Friday, March 6, 2009

A Beautiful Concept


I want to share a thought I like to come back to occasionally and see what it kicks loose.

Ultimately, we are made of stardust. If you trace the history of the universe backwards to its inception at the big bang and then watch it unfold in fast forward, you'll witness the most dramatic story ever told.

The singularity, the universe before it was anything, was a near infinitely small but infinitely dense point, smaller than an atom, containing all the matter that would ultimately make up the mind-bogglingly vast cosmos we see today. How long did it exist in that state? Impossible to know. Time and space were wrapped up together inside that tiny point. But at some pivotal moment (language really doesn't have a good way to deal with time out of time) the singularity exploded.

The bang went out in all directions, filling the void with a perfectly homogeneous blanket of energy. Or nearly perfect. Slight inconsistencies in the early universe caused energy to coalesce more in certain areas than others, and as the universe cooled and matter was born from this energy, these pockets of matter/energy grew, becoming galaxies and stars and planets, and eventually...us.

Now view the evolution and growth of the cosmos as a life cycle. Infancy and childhood, followed by tumultuous changes, growing ever more complex and subdivided. Simple life on various planets comes into existence as young adulthood flowers, clearing the path for exponential spikes in diversity and complexity as the cosmos reaches adulthood. Then; a quantum leap forward. We (or other intelligent life elsewhere in the universe) emerge with a singular consciousness. A mind capable of self-awareness, capable of knowing that it, as an entity, exists. Capable of questioning itself and the universe. A mind constantly searching for answers.

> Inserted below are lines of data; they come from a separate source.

Relaxed crystal structures

HoMo2SbO9 (C2/c), relaxed in r2SCAN:
{"group": "C2/c", "cell": {"a": 12.872, "b": 14.051, "c": 10.675, "beta": 123.93}, "sites": [["Ho", "4e", 0, 0.1261, 0.25], ["Ho", "4e", 0, 0.6708, 0.25], ["Mo", "8f", 0.1531, 0.1067, 0.0265], ["Mo", "8f", 0.2461, 0.1883, 0.6953], ["Sb", "8f", 0.1352, 0.4816, 0.5341], ["O", "8f", 0.0183, 0.4413, 0.6015], ["O", "8f", 0.081, 0.014, 0.8985], ["O", "8f", 0.0827, 0.2146, 0.9329], ["O", "8f", 0.1166, 0.2627, 0.2713], ["O", "8f", 0.133, 0.0883, 0.1755], ["O", "8f", 0.14, 0.1655, 0.5031], ["O", "8f", 0.1783, 0.2697, 0.7543], ["O", "8f", 0.187, 0.4086, 0.9224], ["O", "8f", 0.2145, 0.4235, 0.2021]]}

LaMo2SbO9 (C2/c), relaxed in r2SCAN:
{"group": "C2/c", "cell": {"a": 13.218, "b": 14.635, "c": 11.023, "beta": 123.45}, "sites": [["La", "4e", 0, 0.1233, 0.25], ["La", "4e", 0, 0.676, 0.25], ["Mo", "8f", 0.1552, 0.1054, 0.0284], ["Mo", "8f", 0.2488, 0.186, 0.6982], ["Sb", "8f", 0.1337, 0.4873, 0.5379], ["O", "8f", 0.0179, 0.4438, 0.5984], ["O", "8f", 0.0779, 0.019, 0.9021], ["O", "8f", 0.0873, 0.2103, 0.9452], ["O", "8f", 0.1255, 0.2622, 0.2845], ["O", "8f", 0.1446, 0.0863, 0.1793], ["O", "8f", 0.143, 0.159, 0.5164], ["O", "8f", 0.1826, 0.2632, 0.7567], ["O", "8f", 0.1916, 0.408, 0.929], ["O", "8f", 0.2018, 0.4191, 0.1948]]}

LaW2SbO9 (C2/c), relaxed in r2SCAN:
{"group": "C2/c", "cell": {"a": 13.273, "b": 14.606, "c": 11.057, "beta": 123.72}, "sites": [["La", "4e", 0, 0.1224, 0.25], ["La", "4e", 0, 0.676, 0.25], ["W", "8f", 0.1567, 0.1061, 0.031], ["W", "8f", 0.2488, 0.1867, 0.6997], ["Sb", "8f", 0.1328, 0.4861, 0.5372], ["O", "8f", 0.0184, 0.4447, 0.5995], ["O", "8f", 0.0765, 0.0199, 0.9027], ["O", "8f", 0.0878, 0.212, 0.9464], ["O", "8f", 0.1258, 0.2617, 0.2861], ["O", "8f", 0.1459, 0.0854, 0.1821], ["O", "8f", 0.1405, 0.1592, 0.5171], ["O", "8f", 0.1846, 0.2662, 0.7595], ["O", "8f", 0.191, 0.4094, 0.9284], ["O", "8f", 0.2011, 0.4182, 0.1921]]}

LaBiW2O9 (P21/c), relaxed in r2SCAN:
{"group": "P2_1/n", "cell": {"a": 5.471, "b": 5.498, "c": 23.681, "beta": 89.51}, "sites": [["La", "4e", 0.2476, 0.7956, 0.1892], ["Bi", "4e", 0.7642, 0.2915, 0.2019], ["W", "4e", 0.2426, 0.3204, 0.0772], ["W", "4e", 0.7549, 0.8206, 0.0764], ["O", "4e", 0.318, 0.2698, -0.0001], ["O", "4e", 0.0189, 0.9998, 0.0634], ["O", "4e", 0.9732, 0.4976, 0.0688], ["O", "4e", 0.5275, 0.0528, 0.0851], ["O", "4e", 0.4523, 0.5641, 0.0927], ["O", "4e", 0.1936, 0.2329, 0.1516], ["O", "4e", 0.8075, 0.7649, 0.1517], ["O", "4e", -0.008, 0.0385, 0.253], ["O", "4e", -0.0029, 0.5358, 0.2509]]}

LaBiW2O9 (P21/c), no spin, relaxed in r2SCAN:
{"group": "P2_1/n", "cell": {"a": 5.472, "b": 5.479, "c": 23.696, "beta": 89.83}, "sites": [["La", "4e", 0.2455, 0.8291, 0.1893], ["Bi", "4e", 0.7641, 0.3266, 0.2016], ["W", "4e", 0.2493, 0.3402, 0.0765], ["W", "4e", 0.7415, 0.8413, 0.0765], ["O", "4e", 0.3082, 0.2465, 0.0004], ["O", "4e", 0.9447, 0.0875, 0.0651], ["O", "4e", 0.0417, 0.5847, 0.066], ["O", "4e", 0.4571, 1.0011, 0.09], ["O", "4e", 0.5222, 0.5136, 0.088], ["O", "4e", 0.1852, 0.2797, 0.1515], ["O", "4e", 0.8157, 0.783, 0.1506], ["O", "4e", -0.0064, 0.0705, 0.2526], ["O", "4e", -0.0042, 0.5673, 0.2513]]}

LaBiW2O9 (C2/c), relaxed in r2SCAN:
{"group": "C2/c", "cell": {"a": 13.433, "b": 14.704, "c": 10.947, "beta": 124.53}, "sites": [["La", "4e", 0, 0.1286, 0.25], ["La", "4e", 0, 0.6775, 0.25], ["W", "8f", 0.1558, 0.1013, 0.0352], ["W", "8f", 0.2555, 0.1867, 0.7026], ["Bi", "8f", 0.1371, 0.4762, 0.5389], ["O", "8f", 0.016, 0.4404, 0.6008], ["O", "8f", 0.0759, 0.0108, 0.9135], ["O", "8f", 0.0844, 0.2041, 0.9419], ["O", "8f", 0.1034, 0.2693, 0.2425], ["O", "8f", 0.1527, 0.0885, 0.1959], ["O", "8f", 0.1672, 0.1694, 0.5086], ["O", "8f", 0.1815, 0.2648, 0.7493], ["O", "8f", 0.1945, 0.4095, 0.9247], ["O", "8f", 0.2193, 0.4224, 0.208]]}

LaW2AsO9 (C2/c), relaxed in r2SCAN:
{"group": "C2/c", "cell": {"a": 13.108, "b": 14.71, "c": 11.025, "beta": 123.79}, "sites": [["La", "4e", 0, 0.1174, 0.25], ["La", "4e", 0, 0.6796, 0.25], ["W", "8f", 0.1575, 0.1072, 0.0315], ["W", "8f", 0.2538, 0.1835, 0.7016], ["As", "8f", 0.123, 0.4964, 0.5418], ["O", "8f", 0.0175, 0.4451, 0.591], ["O", "8f", 0.0753, 0.0224, 0.9012], ["O", "8f", 0.0869, 0.2131, 0.9493], ["O", "8f", 0.1263, 0.2588, 0.2906], ["O", "8f", 0.1491, 0.0852, 0.1843], ["O", "8f", 0.1451, 0.152, 0.5207], ["O", "8f", 0.1835, 0.259, 0.7583], ["O", "8f", 0.1882, 0.4048, 0.9259], ["O", "8f", 0.1839, 0.4197, 0.1835]]}

YBiW2O9 (C2/c), relaxed in r2SCAN:
{"group": "C2/c", "cell": {"a": 13.079, "b": 14.167, "c": 10.691, "beta": 124.55}, "sites": [["Y", "4e", 0, 0.1297, 0.25], ["Y", "4e", 0, 0.6717, 0.25], ["W", "8f", 0.153, 0.1049, 0.0306], ["W", "8f", 0.2509, 0.1873, 0.6973], ["Bi", "8f", 0.1386, 0.4707, 0.5363], ["O", "8f", 0.0158, 0.4399, 0.6038], ["O", "8f", 0.0767, 0.0105, 0.905], ["O", "8f", 0.0836, 0.2119, 0.9322], ["O", "8f", 0.1023, 0.2707, 0.2454], ["O", "8f", 0.1387, 0.0916, 0.1869], ["O", "8f", 0.1585, 0.1697, 0.4981], ["O", "8f", 0.1773, 0.2706, 0.7453], ["O", "8f", 0.1907, 0.4093, 0.9196], ["O", "8f", 0.2277, 0.4252, 0.2121]]}

Relaxed surfaces of Pd4H3 (Cmmm)

Miller indices refer to the conventional cell with roughly a = 5.7 Å, b = 8.1 Å, c = 2.8 Å. A slab's termination, or an adsorbate's site, needn't be the most stable one. Unless it was free, the lattice is the bulk crystal's, which may come from another functional.

A (110) slab (18 H and 24 Pd atoms), relaxed in PBEsol with the first 18 atoms held:
42
Lattice="2.8522 0 0 0 9.8459 0 0 0 28.2335" pbc="T T F"
H 0 0.807 11.791
H 1.426 3.268 11.791
H 0 5.73 11.791
H 1.426 8.191 11.791
Pd 0 2.436 12.96
Pd 1.426 4.91 12.96
Pd 0 7.359 12.96
Pd 1.426 9.833 12.96
H 0 4.075 14.117
H 0 8.998 14.117
Pd 0 0.79 15.274
Pd 1.426 3.239 15.274
Pd 0 5.713 15.274
Pd 1.426 8.162 15.274
H 0 2.42 16.442
H 1.426 4.881 16.442
H 0 7.343 16.442
H 1.426 9.804 16.442
H 1.426 1.643 7.566
H 0 7.17 7.611
H 0 9.104 7.614
Pd 0 0.834 8.339
Pd 1.426 3.299 8.328
Pd 1.426 8.163 8.274
Pd 0 5.684 8.432
H 0 2.679 9.291
Pd 0 8.987 10.609
Pd 1.426 1.602 10.66
Pd 0 4.087 10.652
Pd 1.426 6.551 10.65
Pd 1.426 1.608 17.587
Pd 0 4.076 17.594
Pd 1.426 6.521 17.583
Pd 0 8.97 17.604
H 0 0.836 18.897
Pd 1.426 4.864 19.828
Pd 0 7.321 19.846
Pd 0 2.449 19.893
Pd 1.426 9.802 19.946
H 0 5.66 20.571
H 1.426 1.708 20.678
H 0 8.875 20.665

A (110) slab (9 H and 12 Pd atoms), relaxed in PBEsol with the first 7 atoms held:
21
Lattice="2.8522 0 0 0 4.9229 0 0 0 27.0765" pbc="T T F"
H 0 2.461 11.791
Pd 1.426 1.626 12.948
Pd 0 4.1 12.948
H 0 0.807 14.117
H 1.426 3.268 14.117
Pd 0 2.436 15.285
Pd 1.426 4.91 15.285
H 0 0.845 7.462
Pd 1.426 0.036 8.292
Pd 0 2.464 8.312
H 0 4.091 9.253
H 1.426 1.782 9.413
Pd 1.426 3.309 10.643
Pd 0 0.826 10.658
H 0 4.118 16.635
Pd 0 0.808 17.574
Pd 1.426 3.239 17.57
H 0 2.427 19.122
H 1.426 4.891 19.11
Pd 1.426 1.607 19.91
Pd 0 4.074 19.918

A (021) slab (15 H and 20 Pd atoms), relaxed in PBEsol with the first 14 atoms held:
35
Lattice="5.7086 0 0 -2.8543 4.9217 0 0 0 24.7456" pbc="T T F"
Pd 1.42 1.653 10.627
Pd 4.289 1.653 10.627
Pd 0 4.106 10.632
Pd 2.854 4.122 10.621
H 1.427 0.018 11.789
H 4.281 0.018 11.789
H 2.854 2.479 11.789
Pd 0 0.853 12.945
Pd 2.854 0.837 12.957
Pd -1.42 3.306 12.951
Pd 1.42 3.306 12.951
H 1.427 1.671 14.113
H 4.281 1.671 14.113
H 2.854 4.132 14.113
H 1.394 1.633 7.463
H 4.314 1.633 7.463
H 0 4.181 7.503
Pd 1.416 0.025 8.276
Pd 4.293 0.025 8.276
Pd 0 2.484 8.267
Pd 2.854 2.452 8.269
H -1.497 3.331 9.257
H 1.497 3.331 9.257
H 2.854 0.845 9.655
Pd 1.436 0.015 15.244
Pd 4.273 0.015 15.244
Pd 0 2.489 15.229
Pd 2.854 2.483 15.242
Pd 1.442 1.657 17.475
Pd 4.266 1.657 17.475
Pd 0 4.142 17.464
Pd 2.854 4.125 17.489
H 0 0.874 18.194
H -1.406 3.296 18.195
H 1.406 3.296 18.195

A (120) slab (21 H and 28 Pd atoms), relaxed in PBEsol with the first 21 atoms held:
49
Lattice="2.8522 0 0 0 13.9537 0 0 0 26.5992" pbc="T T F"
Pd 0 8.15 11.246
Pd 0 1.162 11.254
H 0 4.656 11.25
H 0 11.633 11.25
Pd 1.426 3.494 12.079
H 1.426 6.977 12.071
Pd 1.426 10.46 12.063
H 0 2.321 12.891
Pd 0 5.803 12.895
H 0 9.298 12.891
Pd 0 12.792 12.887
Pd 1.426 1.147 13.704
Pd 1.426 8.135 13.72
H 1.426 11.618 13.712
Pd 0 3.48 14.528
H 0 6.962 14.532
Pd 0 10.445 14.536
H 0 13.939 14.532
Pd 1.426 5.789 15.345
H 1.426 2.306 15.353
Pd 1.426 12.777 15.361
H 1.426 12.294 7.121
Pd 1.426 10.521 7.419
H 0 0.664 7.916
H 0 9.278 7.91
Pd 0 12.841 8.083
H 1.426 2.982 8.71
Pd 1.426 1.185 8.886
Pd 1.426 8.237 8.881
H 0 7.115 9.457
Pd 0 3.481 9.667
Pd 0 10.538 9.723
Pd 1.426 5.831 10.384
Pd 1.426 12.86 10.486
Pd 0 1.149 16.206
Pd 0 8.145 16.205
H 0 11.561 16.378
H 1.426 7.012 16.808
Pd 1.426 10.403 16.9
Pd 1.426 3.449 17.09
H 0 2.295 17.486
Pd 0 5.843 17.747
Pd 0 12.746 17.761
H 0 4.136 18.036
H 1.426 11.836 18.711
Pd 1.426 8.09 18.775
H 0 6.952 19.095
Pd 0 10.487 19.216
H 0 8.836 19.697

A (100) slab (24 H and 32 Pd atoms), relaxed in PBEsol with the first 22 atoms held:
56
Lattice="2.8522 0 0 0 16.0441 0 0 0 25.6972" pbc="T T F"
Pd 0 0 11.414
H 0 2.006 11.421
Pd 0 4.011 11.429
H 0 6.017 11.421
Pd 0 8.022 11.414
H 0 10.028 11.421
Pd 0 12.033 11.429
H 0 14.039 11.421
H 1.426 0 12.849
Pd 1.426 2.015 12.849
Pd 1.426 6.007 12.849
H 1.426 8.022 12.849
Pd 1.426 10.037 12.849
Pd 1.426 14.029 12.849
Pd 0 0 14.283
H 0 2.006 14.276
Pd 0 4.011 14.269
H 0 6.017 14.276
Pd 0 8.022 14.283
H 0 10.028 14.276
Pd 0 12.033 14.269
H 0 14.039 14.276
H 0 2.981 7.059
H 0 13.063 7.059
Pd 1.426 1.949 7.348
Pd 1.426 14.095 7.348
H 1.426 0 7.473
Pd 0 4.043 8.546
Pd 0 12.002 8.546
Pd 0 0 8.647
H 0 6.156 8.727
Pd 0 8.022 8.721
H 0 9.888 8.727
H 1.426 3.988 9.797
H 1.426 12.056 9.797
Pd 1.426 5.994 9.945
Pd 1.426 10.05 9.945
Pd 1.426 2.015 10.047
Pd 1.426 14.03 10.047
Pd 1.426 6.008 15.651
Pd 1.426 10.037 15.651
Pd 1.426 2.028 15.752
Pd 1.426 14.016 15.752
H 1.426 4.034 15.9
H 1.426 12.01 15.9
Pd 0 0 16.976
H 0 1.866 16.97
H 0 14.178 16.97
Pd 0 8.022 17.051
Pd 0 3.979 17.151
Pd 0 12.065 17.151
H 1.426 8.022 18.225
Pd 1.426 6.073 18.349
Pd 1.426 9.971 18.349
H 0 5.041 18.638
H 0 11.003 18.638
Relaxed structures: NbPd14Ag

One point defect at a time was put into NbPd14Ag: Pd vacancy (site 3 of 5); Nb-on-Pd antisite (site 5 of 5). The perfect cell has 32 atoms. Its lattice was held, and the atoms relaxed.

NbPd14Ag (P4/mmm), relaxed in r2SCAN:
{"group": "P4/mmm", "cell": {"a": 5.594, "c": 7.748}, "sites": [["Ag", "1c", 0.5, 0.5, 0], ["Nb", "1a", 0, 0, 0], ["Pd", "1b", 0, 0, 0.5], ["Pd", "1d", 0.5, 0.5, 0.5], ["Pd", "2e", 0, 0.5, 0.5], ["Pd", "2f", 0, 0.5, 0], ["Pd", "8r", 0.2455, 0.2455, 0.2467]]}

NbPd14Ag (P4/mmm), relaxed in PBEsol:
{"group": "P4/mmm", "cell": {"a": 5.533, "c": 7.724}, "sites": [["Ag", "1c", 0.5, 0.5, 0], ["Nb", "1a", 0, 0, 0], ["Pd", "1b", 0, 0, 0.5], ["Pd", "1d", 0.5, 0.5, 0.5], ["Pd", "2e", 0, 0.5, 0.5], ["Pd", "2f", 0, 0.5, 0], ["Pd", "8r", 0.2463, 0.2463, 0.2477]]}

NbPd14Ag (P4/mmm), relaxed in r2SCAN+SOC:
{"group": "P4/mmm", "cell": {"a": 5.593, "c": 7.746}, "sites": [["Ag", "1c", 0.5, 0.5, 0], ["Nb", "1a", 0, 0, 0], ["Pd", "1b", 0, 0, 0.5], ["Pd", "1d", 0.5, 0.5, 0.5], ["Pd", "2e", 0, 0.5, 0.5], ["Pd", "2f", 0, 0.5, 0], ["Pd", "8r", 0.2456, 0.2456, 0.2468]]}

A neutral Pd vacancy (site 3 of 5) in NbPd14Ag (P4/mmm), 32-atom cell, relaxed in r2SCAN:
{"group": "Fmmm", "cell": {"a": 11.187, "b": 11.187, "c": 15.497}, "sites": [["Ag", "8c", 0, 0.25, 0.25], ["Nb", "8d", 0.25, 0, 0.25], ["Pd", "4b", 0, 0, 0.5], ["Pd", "8e", 0.25, 0.25, 0], ["Pd", "8f", 0.25, 0.25, 0.25], ["Pd", "8g", 0.2468, 0, 0], ["Pd", "8h", 0, 0.2497, 0.5], ["Pd", "8i", 0, 0, 0.2495], ["Pd", "32p", 0.1254, 0.1219, 0.1249], ["Pd", "32p", 0.1282, 0.1226, 0.3737]]}

A neutral Pd vacancy (site 3 of 5) in NbPd14Ag (P4/mmm), 32-atom cell, relaxed in PBEsol:
{"group": "Fmmm", "cell": {"a": 11.067, "b": 11.067, "c": 15.447}, "sites": [["Ag", "8c", 0, 0.25, 0.25], ["Nb", "8d", 0.25, 0, 0.25], ["Pd", "4b", 0, 0, 0.5], ["Pd", "8e", 0.25, 0.25, 0], ["Pd", "8f", 0.25, 0.25, 0.25], ["Pd", "8g", 0.2466, 0, 0], ["Pd", "8h", 0, 0.2497, 0], ["Pd", "8i", 0, 0, 0.2495], ["Pd", "32p", 0.1251, 0.1223, 0.1245], ["Pd", "32p", 0.1277, 0.123, 0.3742]]}

A neutral Pd vacancy (site 3 of 5) in NbPd14Ag (P4/mmm), 32-atom cell, relaxed in r2SCAN+SOC:
{"group": "Fmmm", "cell": {"a": 11.186, "b": 11.186, "c": 15.493}, "sites": [["Ag", "8c", 0, 0.25, 0.25], ["Nb", "8d", 0.25, 0, 0.25], ["Pd", "4b", 0, 0, 0.5], ["Pd", "8e", 0.25, 0.25, 0], ["Pd", "8f", 0.25, 0.25, 0.25], ["Pd", "8g", 0.247, 0, 0], ["Pd", "8h", 0, 0.2494, 0.5], ["Pd", "8i", 0, 0, 0.2495], ["Pd", "32p", 0.1253, 0.1219, 0.1249], ["Pd", "32p", 0.1282, 0.1227, 0.3736]]}

A neutral Nb-on-Pd antisite (site 5 of 5) in NbPd14Ag (P4/mmm), 32-atom cell, relaxed in r2SCAN:
32
Lattice="-5.5935 5.5935 0 -5.5935 -5.5935 0 5.5935 0 7.7485" pbc="T T T"
Pd -5.522 -2.9 0.031
Pd -2.809 0.009 0.002
Pd -8.494 0.072 0.031
Pd -5.584 2.785 0.002
Ag -2.791 2.803 0.034
Pd -6.951 -1.358 1.862
Pd -4.192 -1.41 1.926
Pd -1.367 -1.367 1.895
Pd -1.304 1.348 1.915
Pd -7.003 1.402 1.926
Pd -4.236 1.357 1.906
Pd -4.246 4.289 1.915
Nb -4.166 -4.166 2.168
Pd -2.795 2.799 3.831
Pd -5.592 -2.8 3.856
Pd -2.782 -2.782 3.868
Pd 0.008 -2.783 3.868
Pd -8.393 0.002 3.856
Pd -5.592 0.002 3.861
Pd -2.783 0.008 3.868
Pd 0.005 0.005 3.879
Pd -1.381 -4.203 5.83
Pd -4.203 -1.381 5.83
Pd 1.356 -1.392 5.842
Pd -4.216 1.378 5.801
Pd -1.392 1.356 5.842
Pd 1.38 1.38 5.842
Pd -1.394 4.2 5.81
Pd -1.382 -1.382 5.901
Nb -0.084 5.51 7.589
Nb -0.001 -0.001 7.71
Ag -2.779 2.814 7.73

A neutral Nb-on-Pd antisite (site 5 of 5) in NbPd14Ag (P4/mmm), 32-atom cell, relaxed in PBEsol:
32
Lattice="-5.5333 5.5333 0 -5.5333 -5.5333 0 5.5333 0 7.7235" pbc="T T T"
Pd -5.475 -2.848 0.023
Pd -2.781 0.009 0.003
Pd -8.382 0.058 0.023
Pd -5.524 2.753 0.003
Ag -2.76 2.773 0.026
Pd -6.887 -1.354 1.876
Pd -4.149 -1.391 1.924
Pd -1.358 -1.358 1.9
Pd -1.3 1.341 1.91
Pd -6.925 1.385 1.924
Pd -4.179 1.354 1.908
Pd -4.193 4.233 1.91
Nb -4.117 -4.117 2.131
Pd -5.536 -2.768 3.849
Pd -8.301 -0.002 3.849
Pd -2.766 2.767 3.829
Pd -2.756 -2.756 3.858
Pd -5.53 0.003 3.853
Pd -2.756 0.009 3.855
Pd 0.006 0.006 3.862
Pd -5.525 2.777 3.855
Pd -1.37 -4.155 5.806
Pd -4.155 -1.37 5.806
Pd 1.349 -1.378 5.813
Pd -1.378 1.349 5.813
Pd -4.168 1.365 5.785
Pd 1.367 1.367 5.816
Pd -1.38 4.153 5.793
Pd -1.37 -1.37 5.858
Nb -0.079 5.454 7.585
Nb -0.006 -0.006 7.698
Ag -2.752 2.781 7.709

A neutral Nb-on-Pd antisite (site 5 of 5) in NbPd14Ag (P4/mmm), 32-atom cell, relaxed in r2SCAN+SOC:
32
Lattice="-5.5931 5.5931 0 -5.5931 -5.5931 0 5.5931 0 7.7465" pbc="T T T"
Pd -5.522 -2.9 0.03
Pd -2.81 0.008 0.002
Pd -8.493 0.071 0.03
Pd -5.585 2.784 0.002
Ag -2.791 2.802 0.033
Pd -6.951 -1.358 1.86
Pd -4.192 -1.41 1.926
Pd -1.368 -1.368 1.895
Pd -1.304 1.348 1.913
Pd -7.003 1.401 1.926
Pd -4.234 1.359 1.907
Pd -4.245 4.289 1.913
Nb -4.165 -4.165 2.167
Pd -2.794 2.799 3.831
Pd -5.592 -2.799 3.855
Pd -2.782 -2.782 3.869
Pd 0.008 -2.783 3.865
Pd -8.392 0.001 3.855
Pd -5.591 0.002 3.859
Pd -2.783 0.008 3.865
Pd 0.005 0.005 3.878
Pd -1.38 -4.204 5.829
Pd -4.204 -1.38 5.829
Pd 1.357 -1.392 5.841
Pd -4.214 1.379 5.798
Pd -1.392 1.357 5.841
Pd 1.38 1.38 5.841
Pd -1.394 4.199 5.809
Pd -1.382 -1.382 5.897
Nb -0.081 5.512 7.59
Nb -0.002 -0.002 7.711
Ag -2.779 2.814 7.729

Here's my favorite part. If we are made from stardust, born billions of years ago in distant, long-dead suns, our matter and minds forged by the long process of cosmic expansion, then our search for answers is actually the universe finally capable of and attempting to understand itself. We are all equal and natural extensions of the universe's long evolution. It was only a matter of time before something as vast and inexplicable as the cosmos developed a capability for self-examination.

"What a beautiful thought I just thought," thinks the universe.